=== WHAT TO DO ===
The listing below must be duplicated in full, with nothing altered.
::: SUPPLIED RECORDS
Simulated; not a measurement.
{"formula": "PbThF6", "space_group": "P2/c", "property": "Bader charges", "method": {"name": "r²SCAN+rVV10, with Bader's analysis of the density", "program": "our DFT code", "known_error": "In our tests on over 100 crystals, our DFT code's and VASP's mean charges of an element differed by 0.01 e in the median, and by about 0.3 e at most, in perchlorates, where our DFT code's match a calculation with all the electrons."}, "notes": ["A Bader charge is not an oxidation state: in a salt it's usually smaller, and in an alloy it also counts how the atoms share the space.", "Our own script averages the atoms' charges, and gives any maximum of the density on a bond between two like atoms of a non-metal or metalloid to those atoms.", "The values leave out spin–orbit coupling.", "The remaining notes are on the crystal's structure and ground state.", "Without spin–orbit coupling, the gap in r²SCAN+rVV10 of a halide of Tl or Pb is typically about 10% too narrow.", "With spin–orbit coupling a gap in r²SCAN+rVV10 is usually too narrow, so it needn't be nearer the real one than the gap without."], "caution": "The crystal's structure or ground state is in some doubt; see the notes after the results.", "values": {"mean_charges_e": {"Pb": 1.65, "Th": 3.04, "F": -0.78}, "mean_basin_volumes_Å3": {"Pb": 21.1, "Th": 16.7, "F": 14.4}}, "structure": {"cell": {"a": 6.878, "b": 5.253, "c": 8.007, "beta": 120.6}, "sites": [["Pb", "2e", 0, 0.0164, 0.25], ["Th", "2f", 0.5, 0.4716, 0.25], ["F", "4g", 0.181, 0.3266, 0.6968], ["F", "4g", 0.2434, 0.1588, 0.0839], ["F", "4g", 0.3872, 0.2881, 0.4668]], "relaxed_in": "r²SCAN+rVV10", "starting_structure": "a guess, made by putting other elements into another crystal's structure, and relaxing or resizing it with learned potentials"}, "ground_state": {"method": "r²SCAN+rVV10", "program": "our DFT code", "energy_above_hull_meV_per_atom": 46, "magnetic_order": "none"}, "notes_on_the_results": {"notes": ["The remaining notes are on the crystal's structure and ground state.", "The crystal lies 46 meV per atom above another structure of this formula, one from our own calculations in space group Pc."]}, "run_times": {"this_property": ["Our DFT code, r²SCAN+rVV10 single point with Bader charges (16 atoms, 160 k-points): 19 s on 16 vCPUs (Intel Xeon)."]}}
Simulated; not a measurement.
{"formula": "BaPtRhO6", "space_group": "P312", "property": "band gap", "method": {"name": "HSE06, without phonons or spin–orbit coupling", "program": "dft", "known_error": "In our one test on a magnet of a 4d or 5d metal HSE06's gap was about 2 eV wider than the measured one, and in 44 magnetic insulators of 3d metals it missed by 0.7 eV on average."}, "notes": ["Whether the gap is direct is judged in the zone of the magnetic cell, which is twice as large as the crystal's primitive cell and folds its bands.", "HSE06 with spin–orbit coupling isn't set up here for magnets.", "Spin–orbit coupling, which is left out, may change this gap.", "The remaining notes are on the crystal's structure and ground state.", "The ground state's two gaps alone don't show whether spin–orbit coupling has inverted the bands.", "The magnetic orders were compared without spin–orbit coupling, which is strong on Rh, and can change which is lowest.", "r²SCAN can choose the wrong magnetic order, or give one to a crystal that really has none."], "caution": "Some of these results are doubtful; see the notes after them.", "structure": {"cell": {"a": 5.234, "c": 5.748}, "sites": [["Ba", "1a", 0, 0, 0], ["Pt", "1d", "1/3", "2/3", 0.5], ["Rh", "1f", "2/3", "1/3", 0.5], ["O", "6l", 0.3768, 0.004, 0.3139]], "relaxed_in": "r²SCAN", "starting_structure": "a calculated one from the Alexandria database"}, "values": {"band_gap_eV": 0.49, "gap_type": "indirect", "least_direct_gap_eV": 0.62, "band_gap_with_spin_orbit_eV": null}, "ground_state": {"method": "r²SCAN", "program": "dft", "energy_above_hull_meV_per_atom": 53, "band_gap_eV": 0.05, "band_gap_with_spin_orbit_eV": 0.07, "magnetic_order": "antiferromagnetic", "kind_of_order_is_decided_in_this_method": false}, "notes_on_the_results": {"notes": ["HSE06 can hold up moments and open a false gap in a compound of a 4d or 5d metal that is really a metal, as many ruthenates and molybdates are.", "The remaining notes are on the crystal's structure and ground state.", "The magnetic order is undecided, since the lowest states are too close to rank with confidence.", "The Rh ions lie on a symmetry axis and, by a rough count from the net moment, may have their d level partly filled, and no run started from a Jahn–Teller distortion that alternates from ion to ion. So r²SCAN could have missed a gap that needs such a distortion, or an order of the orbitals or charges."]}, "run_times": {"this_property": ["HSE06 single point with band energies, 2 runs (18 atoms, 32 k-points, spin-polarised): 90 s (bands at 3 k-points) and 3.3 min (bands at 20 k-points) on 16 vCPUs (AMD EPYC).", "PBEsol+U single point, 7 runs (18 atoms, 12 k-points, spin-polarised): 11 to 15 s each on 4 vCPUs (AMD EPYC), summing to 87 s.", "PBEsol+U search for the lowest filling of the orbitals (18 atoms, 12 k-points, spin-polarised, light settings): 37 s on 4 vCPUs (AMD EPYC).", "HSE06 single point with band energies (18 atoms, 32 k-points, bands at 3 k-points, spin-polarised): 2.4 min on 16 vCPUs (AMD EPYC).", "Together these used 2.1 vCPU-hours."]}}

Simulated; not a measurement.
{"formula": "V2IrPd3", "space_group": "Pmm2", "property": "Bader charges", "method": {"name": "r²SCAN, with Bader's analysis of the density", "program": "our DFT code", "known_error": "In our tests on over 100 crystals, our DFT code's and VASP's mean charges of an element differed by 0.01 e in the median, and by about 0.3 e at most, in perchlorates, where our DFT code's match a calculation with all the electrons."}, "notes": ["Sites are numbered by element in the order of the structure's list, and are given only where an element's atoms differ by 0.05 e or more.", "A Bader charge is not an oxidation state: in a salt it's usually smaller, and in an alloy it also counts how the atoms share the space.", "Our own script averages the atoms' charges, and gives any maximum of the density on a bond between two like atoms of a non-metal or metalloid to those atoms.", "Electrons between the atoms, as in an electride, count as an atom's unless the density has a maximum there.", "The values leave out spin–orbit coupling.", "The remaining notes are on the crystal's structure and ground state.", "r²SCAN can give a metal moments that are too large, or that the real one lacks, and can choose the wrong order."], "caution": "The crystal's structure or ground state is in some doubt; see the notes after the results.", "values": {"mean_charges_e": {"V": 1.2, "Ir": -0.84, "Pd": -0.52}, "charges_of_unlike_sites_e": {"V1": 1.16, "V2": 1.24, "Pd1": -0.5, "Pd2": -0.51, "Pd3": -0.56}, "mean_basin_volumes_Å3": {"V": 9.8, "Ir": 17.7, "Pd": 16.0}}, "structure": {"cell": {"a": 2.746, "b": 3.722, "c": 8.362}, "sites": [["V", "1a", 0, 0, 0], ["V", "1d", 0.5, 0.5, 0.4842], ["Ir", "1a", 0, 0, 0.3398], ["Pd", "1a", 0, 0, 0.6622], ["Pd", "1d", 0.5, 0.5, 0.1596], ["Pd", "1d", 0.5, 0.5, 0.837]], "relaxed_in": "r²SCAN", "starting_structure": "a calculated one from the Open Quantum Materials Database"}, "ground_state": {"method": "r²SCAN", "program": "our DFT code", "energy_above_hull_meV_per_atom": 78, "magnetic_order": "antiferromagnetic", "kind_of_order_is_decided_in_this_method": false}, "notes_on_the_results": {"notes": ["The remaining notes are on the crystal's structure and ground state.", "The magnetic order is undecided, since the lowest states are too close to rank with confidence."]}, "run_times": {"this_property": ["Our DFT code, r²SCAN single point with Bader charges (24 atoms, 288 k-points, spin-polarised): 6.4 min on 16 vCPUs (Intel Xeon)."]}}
::::::
=== SOLUTION ===
Simulated; not a measurement.
{"formula": "PbThF6", "space_group": "P2/c", "property": "Bader charges", "method": {"name": "r²SCAN+rVV10, with Bader's analysis of the density", "program": "our DFT code", "known_error": "In our tests on over 100 crystals, our DFT code's and VASP's mean charges of an element differed by 0.01 e in the median, and by about 0.3 e at most, in perchlorates, where our DFT code's match a calculation with all the electrons."}, "notes": ["A Bader charge is not an oxidation state: in a salt it's usually smaller, and in an alloy it also counts how the atoms share the space.", "Our own script averages the atoms' charges, and gives any maximum of the density on a bond between two like atoms of a non-metal or metalloid to those atoms.", "The values leave out spin–orbit coupling.", "The remaining notes are on the crystal's structure and ground state.", "Without spin–orbit coupling, the gap in r²SCAN+rVV10 of a halide of Tl or Pb is typically about 10% too narrow.", "With spin–orbit coupling a gap in r²SCAN+rVV10 is usually too narrow, so it needn't be nearer the real one than the gap without."], "caution": "The crystal's structure or ground state is in some doubt; see the notes after the results.", "values": {"mean_charges_e": {"Pb": 1.65, "Th": 3.04, "F": -0.78}, "mean_basin_volumes_Å3": {"Pb": 21.1, "Th": 16.7, "F": 14.4}}, "structure": {"cell": {"a": 6.878, "b": 5.253, "c": 8.007, "beta": 120.6}, "sites": [["Pb", "2e", 0, 0.0164, 0.25], ["Th", "2f", 0.5, 0.4716, 0.25], ["F", "4g", 0.181, 0.3266, 0.6968], ["F", "4g", 0.2434, 0.1588, 0.0839], ["F", "4g", 0.3872, 0.2881, 0.4668]], "relaxed_in": "r²SCAN+rVV10", "starting_structure": "a guess, made by putting other elements into another crystal's structure, and relaxing or resizing it with learned potentials"}, "ground_state": {"method": "r²SCAN+rVV10", "program": "our DFT code", "energy_above_hull_meV_per_atom": 46, "magnetic_order": "none"}, "notes_on_the_results": {"notes": ["The remaining notes are on the crystal's structure and ground state.", "The crystal lies 46 meV per atom above another structure of this formula, one from our own calculations in space group Pc."]}, "run_times": {"this_property": ["Our DFT code, r²SCAN+rVV10 single point with Bader charges (16 atoms, 160 k-points): 19 s on 16 vCPUs (Intel Xeon)."]}}
Simulated; not a measurement.
{"formula": "BaPtRhO6", "space_group": "P312", "property": "band gap", "method": {"name": "HSE06, without phonons or spin–orbit coupling", "program": "dft", "known_error": "In our one test on a magnet of a 4d or 5d metal HSE06's gap was about 2 eV wider than the measured one, and in 44 magnetic insulators of 3d metals it missed by 0.7 eV on average."}, "notes": ["Whether the gap is direct is judged in the zone of the magnetic cell, which is twice as large as the crystal's primitive cell and folds its bands.", "HSE06 with spin–orbit coupling isn't set up here for magnets.", "Spin–orbit coupling, which is left out, may change this gap.", "The remaining notes are on the crystal's structure and ground state.", "The ground state's two gaps alone don't show whether spin–orbit coupling has inverted the bands.", "The magnetic orders were compared without spin–orbit coupling, which is strong on Rh, and can change which is lowest.", "r²SCAN can choose the wrong magnetic order, or give one to a crystal that really has none."], "caution": "Some of these results are doubtful; see the notes after them.", "structure": {"cell": {"a": 5.234, "c": 5.748}, "sites": [["Ba", "1a", 0, 0, 0], ["Pt", "1d", "1/3", "2/3", 0.5], ["Rh", "1f", "2/3", "1/3", 0.5], ["O", "6l", 0.3768, 0.004, 0.3139]], "relaxed_in": "r²SCAN", "starting_structure": "a calculated one from the Alexandria database"}, "values": {"band_gap_eV": 0.49, "gap_type": "indirect", "least_direct_gap_eV": 0.62, "band_gap_with_spin_orbit_eV": null}, "ground_state": {"method": "r²SCAN", "program": "dft", "energy_above_hull_meV_per_atom": 53, "band_gap_eV": 0.05, "band_gap_with_spin_orbit_eV": 0.07, "magnetic_order": "antiferromagnetic", "kind_of_order_is_decided_in_this_method": false}, "notes_on_the_results": {"notes": ["HSE06 can hold up moments and open a false gap in a compound of a 4d or 5d metal that is really a metal, as many ruthenates and molybdates are.", "The remaining notes are on the crystal's structure and ground state.", "The magnetic order is undecided, since the lowest states are too close to rank with confidence.", "The Rh ions lie on a symmetry axis and, by a rough count from the net moment, may have their d level partly filled, and no run started from a Jahn–Teller distortion that alternates from ion to ion. So r²SCAN could have missed a gap that needs such a distortion, or an order of the orbitals or charges."]}, "run_times": {"this_property": ["HSE06 single point with band energies, 2 runs (18 atoms, 32 k-points, spin-polarised): 90 s (bands at 3 k-points) and 3.3 min (bands at 20 k-points) on 16 vCPUs (AMD EPYC).", "PBEsol+U single point, 7 runs (18 atoms, 12 k-points, spin-polarised): 11 to 15 s each on 4 vCPUs (AMD EPYC), summing to 87 s.", "PBEsol+U search for the lowest filling of the orbitals (18 atoms, 12 k-points, spin-polarised, light settings): 37 s on 4 vCPUs (AMD EPYC).", "HSE06 single point with band energies (18 atoms, 32 k-points, bands at 3 k-points, spin-polarised): 2.4 min on 16 vCPUs (AMD EPYC).", "Together these used 2.1 vCPU-hours."]}}

Simulated; not a measurement.
{"formula": "V2IrPd3", "space_group": "Pmm2", "property": "Bader charges", "method": {"name": "r²SCAN, with Bader's analysis of the density", "program": "our DFT code", "known_error": "In our tests on over 100 crystals, our DFT code's and VASP's mean charges of an element differed by 0.01 e in the median, and by about 0.3 e at most, in perchlorates, where our DFT code's match a calculation with all the electrons."}, "notes": ["Sites are numbered by element in the order of the structure's list, and are given only where an element's atoms differ by 0.05 e or more.", "A Bader charge is not an oxidation state: in a salt it's usually smaller, and in an alloy it also counts how the atoms share the space.", "Our own script averages the atoms' charges, and gives any maximum of the density on a bond between two like atoms of a non-metal or metalloid to those atoms.", "Electrons between the atoms, as in an electride, count as an atom's unless the density has a maximum there.", "The values leave out spin–orbit coupling.", "The remaining notes are on the crystal's structure and ground state.", "r²SCAN can give a metal moments that are too large, or that the real one lacks, and can choose the wrong order."], "caution": "The crystal's structure or ground state is in some doubt; see the notes after the results.", "values": {"mean_charges_e": {"V": 1.2, "Ir": -0.84, "Pd": -0.52}, "charges_of_unlike_sites_e": {"V1": 1.16, "V2": 1.24, "Pd1": -0.5, "Pd2": -0.51, "Pd3": -0.56}, "mean_basin_volumes_Å3": {"V": 9.8, "Ir": 17.7, "Pd": 16.0}}, "structure": {"cell": {"a": 2.746, "b": 3.722, "c": 8.362}, "sites": [["V", "1a", 0, 0, 0], ["V", "1d", 0.5, 0.5, 0.4842], ["Ir", "1a", 0, 0, 0.3398], ["Pd", "1a", 0, 0, 0.6622], ["Pd", "1d", 0.5, 0.5, 0.1596], ["Pd", "1d", 0.5, 0.5, 0.837]], "relaxed_in": "r²SCAN", "starting_structure": "a calculated one from the Open Quantum Materials Database"}, "ground_state": {"method": "r²SCAN", "program": "our DFT code", "energy_above_hull_meV_per_atom": 78, "magnetic_order": "antiferromagnetic", "kind_of_order_is_decided_in_this_method": false}, "notes_on_the_results": {"notes": ["The remaining notes are on the crystal's structure and ground state.", "The magnetic order is undecided, since the lowest states are too close to rank with confidence."]}, "run_times": {"this_property": ["Our DFT code, r²SCAN single point with Bader charges (24 atoms, 288 k-points, spin-polarised): 6.4 min on 16 vCPUs (Intel Xeon)."]}}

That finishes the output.